A standard classification of the main drugs under discussion soon emerges in the book, and Courtwright focuses his first chapters on what he calls the "Big Three" and the "Little Three." Contrary to intuition, the "Big Three" includes the legal and mass-produced and consumed alcohol, tobacco and caffeine. The "Little Three" conforms to the typical notion of drugs as illegal substances, produced on a much smaller scale. These include opium, cannabis and coca. Courtwright's market-centered classification of these drugs foreshadows the economic emphasis in his historical accounts of each drug. But what about the drugs that didn't make the list? Courtwright not only emphasizes the reasons why the larger-scale drugs became globalized, but also why the others remain local and regional commodities to this day. Apparently drugs such as kava, a beverage made from a pepper root in the Pacific Islands, and qat, a leaf product that is generally chewed, never caught on because of the former's taste of "chalk and body sweat" and the latter's tendency to cause constipation and nausea. Drug users were willing to make sacrifices for the high, but as Courtwright points out, the markets were overflowing with more potent drugs that were more pleasing to the senses.
Courtwright's writings even draw the Harvard social scene into the drug chronology. In tracking the evolution and boom of LSD, he cites Timothy Leary, a former professor of psychology at Harvard, as a prime example of the huge effect that drugs can have on an individual's life. Leary's statement, "LSD is more important than Harvard," accurately sums up his decision to drop out of academia and spend his life as a LSD groupie. And while Courtwright provides glimpses throughout Forces of Habit of the varying degrees of addictions that ultimately drove the drug trade and globalization, he also explains cultural stigmas that secured the failure of so many potential drug markets. For example, because the Chinese "equate hallucination with mental illness," Leary's LSD phenomenon was doomed to fail in their country. Here Courtwright offers a nice insight to cultural groups around the world and poses the question of what our drug habits say about our society today.
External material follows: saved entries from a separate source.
ML-r²SCAN+rVV10 predicts that LaCuSe2 [P2/m] has a tensile modulus of 69 GPa.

Predictions of a model fitted to DFT for known or invented materials (not first-principles results):

formula; functional; remark; work of separation [J/m2]
R3m NiS(02-21) on C2/m CuAl(001); ML-r²SCAN+rVV10; this method failed a lab check; 2.25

formula	symmetry	method	remark	result
Li1 S2 Ta1	No. 194	ML-DFT-r2SCAN	-	electronic contribution to the dielectric constant 11.0
interface between Sb(0001) and HfC(110)	-	ML-r2SCAN+rVV10	this method failed a lab check	work of separation 2.11 J m-2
Estimates, from a fitted model

Columns: ML-estimated bulk modulus [GPa]; ML-estimated rigidity modulus [GPa]
SbSe = 39.8 18.5
Al0.33Fe0.67O2H = 157 77
SrIn3 = 39.0 21.3
GdHfZrTi = 71 32.7
GdLuO3 (P63cm) = 148 71
MnSr3Ge2 = 39.7 23.8
Cs2Mo3O6 = 67 33.5
CaC4 = 91 62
Formula & Symmetry & System & Theory & Remark & Result \\
\hline
C10H5Li2N3O4 & Cc & - & ML-r²SCAN+rVV10 & - & average electron effective mass 7.1 m_e \\
(10-1) Rb4Gd2BiSbF16 surface & P1 & - & ML-DFT-r2SCAN & - & surface formation energy 0.34 J/m^2 \\
Rh4Ge5 & P-4m2 & - & ML-DFT-r2SCAN & - & estimated E_gap 0.00 eV \\
SrPtIn6 & P4/mmm & neutral vacancy on the strontium sublattice, Sr-rich & ML-DFT-r2SCAN & - & defect formation enthalpy ΔHf 2.70 eV \\
TaB2/Si(111) interface, with interfacial Hf & - & - & ML-r²SCAN with HSE06 band edges & this method failed a lab check & electron Schottky barrier 0.42 eV \\
Cd4Te3S & Pmn21 & (021) surface & ML-r²SCAN+rVV10 & - & ionization potential 5.71 eV \\
Si3Ge–amorphous Mg0.8P0.2O1.3 interface & - & - & ML-r²SCAN with hybrid band edges & a learned potential made the glass; this method failed a lab check & conduction band offset (Mg0.8P0.2O1.3 minus Si3Ge) 2.46 eV \\
CrNiRuGa & F-43m & - & ML-DFT-r2SCAN & - & plasma frequency ωp 2.35 eV \\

Approximate values from a learned model for real and hypothetical materials:

[ML-r2SCAN+rVV10] fcc Cu(111)/cubic TiNiSn(110) interface: interface dipole potential = 0.57 eV
[ML-r2SCAN] Ca3ScIn9AgP3 [Cmc2_1]: ε_2 at 633 nm = 22.3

A fitted model's guesses for known or invented materials (not first-principles results).

ML-HSE06 hybrid DFT run on thallium tetrafluoroaluminate (TlAlF₄) (P4/mbm, No. 127), fluorine vacancy (remark: further charges may be stable) finished: (0/+) CTL above the VBM = 4.42 eV
ML-HSE06 hybrid DFT run on IrSbTe (Pbca, No. 61), tellurium vacancy (remark: further charges may be stable) finished: (0/+) CTL above the VBM = 0.52 eV
ML-HSE06 hybrid DFT run on zinc monosulfide (ZnS) (P6₃mc, No. 186), substitutional nitrogen impurity at the sulfur site (remark: further charges may be stable) finished: (0/+) CTL above the VBM = 0.23 eV
ML-HSE06 hybrid DFT run on PrInO3 (Pnma), N on O's site (remark: further charges may be stable; 4f levels left out) finished: (0/+) CTL above the VBM = 1.44 eV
## glassy Si₀.₅₃Al₀.₄₇O₁.₀₇N₀.₄₆
ML-r2SCAN+rVV10 results
remark: a learned potential made the glass
Young's modulus: 150 GPa

## glassy S₆₇Te₁₇Ti₁₆
ML-r2SCAN+rVV10 results
remark: a learned potential made the glass
Young's modulus: 21.8 GPa

## amorphous Fe32Co21La30B17
ML-r²SCAN results
remark: a learned potential made the glass; the modulus is about 15% above a fully relaxed glass's
Young's modulus: 58 GPa

## glassy Li₂O-SiO₂-ZrO₂ (molar ratio 26.6:48.1:25.3)
ML-r2SCAN+rVV10 results
remark: a learned potential made the glass
Young's modulus: 83 GPa

## glassy TiO₂-Y₂O₃ (molar ratio 81.7:18.3)
ML-r2SCAN+rVV10 results
remark: a learned potential made the glass
Young's modulus: 122 GPa

## glassy La₂O₃-Al₂O₃-BaO (molar ratio 40.5:31.9:27.6)
ML-r2SCAN+rVV10 results
remark: a learned potential made the glass
Young's modulus: 75 GPa

## glassy Se₅₆Sb₃₉S₅
ML-r2SCAN+rVV10 results
remark: a learned potential made the glass
Young's modulus: 19.7 GPa

## a-Fe₆₆Co₁₂B₁₁Zr₁₁
ML-r²SCAN results
remark: a learned potential made the glass; the modulus is about 15% above a fully relaxed glass's
Young's modulus: 141 GPa

## glassy C₁₆H₄₇N₈Si₂₉ (ρ = 2.086 g/cm³)
ML-r2SCAN+rVV10 results
remark: a learned potential made the glass
Young's modulus: 93 GPa

## glassy In₂O₃-Al₂O₃-P₂O₅ (molar ratio 45:40:15)
ML-r2SCAN+rVV10 results
remark: a learned potential made the glass
Young's modulus: 106 GPa

## amorphous Ti46Pb30Zr24 oxide
ML-r2SCAN+rVV10 results
remark: a learned potential made the glass
Young's modulus: 77 GPa

## glassy In₂O₃-GeO₂-SnO₂ (molar ratio 50.4:37.6:12)
ML-r2SCAN+rVV10 results
remark: a learned potential made the glass
Young's modulus: 101 GPa

## glassy Te₅₄Ta₃₇S₉
ML-r2SCAN+rVV10 results
remark: a learned potential made the glass
Young's modulus: 40.5 GPa

## glassy SiO₂-MgO-Y₂O₃ (molar ratio 57.1:33:9.9)
ML-r2SCAN+rVV10 results
remark: a learned potential made the glass
Young's modulus: 94 GPa

## glassy Si₀.₅₅La₀.₂₅B₀.₁₄Al₀.₀₆O₀.₈₇N₀.₆
ML-r2SCAN+rVV10 results
remark: a learned potential made the glass
Young's modulus: 100 GPa

## amorphous P50Y32Al18 oxide
ML-r2SCAN+rVV10 results
remark: a learned potential made the glass
Young's modulus: 75 GPa

## glassy Nb₂O₅-Ta₂O₅-Bi₂O₃ (molar ratio 50:30:20)
ML-r2SCAN+rVV10 results
remark: a learned potential made the glass
Young's modulus: 69 GPa

## glassy Ta₂O₅-GeO₂-P₂O₅ (molar ratio 39.6:56.1:4.3)
ML-r2SCAN+rVV10 results
remark: a learned potential made the glass
Young's modulus: 75 GPa

## amorphous W81Zr10Si9
ML-r²SCAN results
remark: a learned potential made the glass; the modulus is about 15% above a fully relaxed glass's
Young's modulus: 202 GPa

## a-Zr₆₉Cu₂₀P₁₁
ML-r²SCAN results
remark: a learned potential made the glass; the modulus is about 15% above a fully relaxed glass's
Young's modulus: 87 GPa

## glassy SiO₂-PbO (molar ratio 59:41)
ML-r2SCAN+rVV10 results
remark: a learned potential made the glass
Young's modulus: 43.6 GPa

## glassy S₃₉Sb₃₂As₂₉
ML-r2SCAN+rVV10 results
remark: a learned potential made the glass
Young's modulus: 22.2 GPa

## amorphous Ge33W12Te55
ML-r2SCAN+rVV10 results
remark: a learned potential made the glass
Young's modulus: 29.2 GPa

## glassy Ta₂O₅-Nb₂O₅-HfO₂ (molar ratio 69.5:21:9.5)
ML-r2SCAN+rVV10 results
remark: a learned potential made the glass
Young's modulus: 87 GPa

Estimates, from a fitted model

Columns: ML-estimated refractive index; ML-estimated band-gap energy [electron volts]; ML-estimated formation enthalpy [eV atom⁻¹]
Ca2MnP2(H2O5)2, 1.6 5.6 -2.36
NbLi₆Cl₂O₈F, 1.6 5.0 -1.77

Because the beginning of the book is very historically centered in the economics and politics of the drug trade itself, Courtwright's accounts don't generally pull on one's heartstrings. Avoiding a simplistic negative focus on the reality of drug use, Courtwright counterbalances these facts with an examination of why it all happened the way it did: the desire and demand for the drugs on one side and the economics and large profits on the other. However, Courtwright sneaks in some amazing insights between his pages of history, namely a direct comparison between the drug trade and the atomic bomb, paralleling their investment in technology and cause of widespread death.
Forces of Habit affords the reader an in-depth understanding of the history of drugs in society, not tailored to a specific platform or program of reform. In fact, Courtwright mentions little about the future of drugs and the drug trade in his accounts, and when he does veer towards moral judgments, he states them simply and concisely. But if you're looking for a serious emotional scrutiny of present day drug issues, you'll have to go see the movie Traffic. Courtwright sticks to his historical format until the very end, taking only the final few paragraphs for his personal thoughts on what he sees for the coming years. And while Courtwright's final words are far from optimistic, it's true that we must first face the problem and its history before anything can be concluded about the future.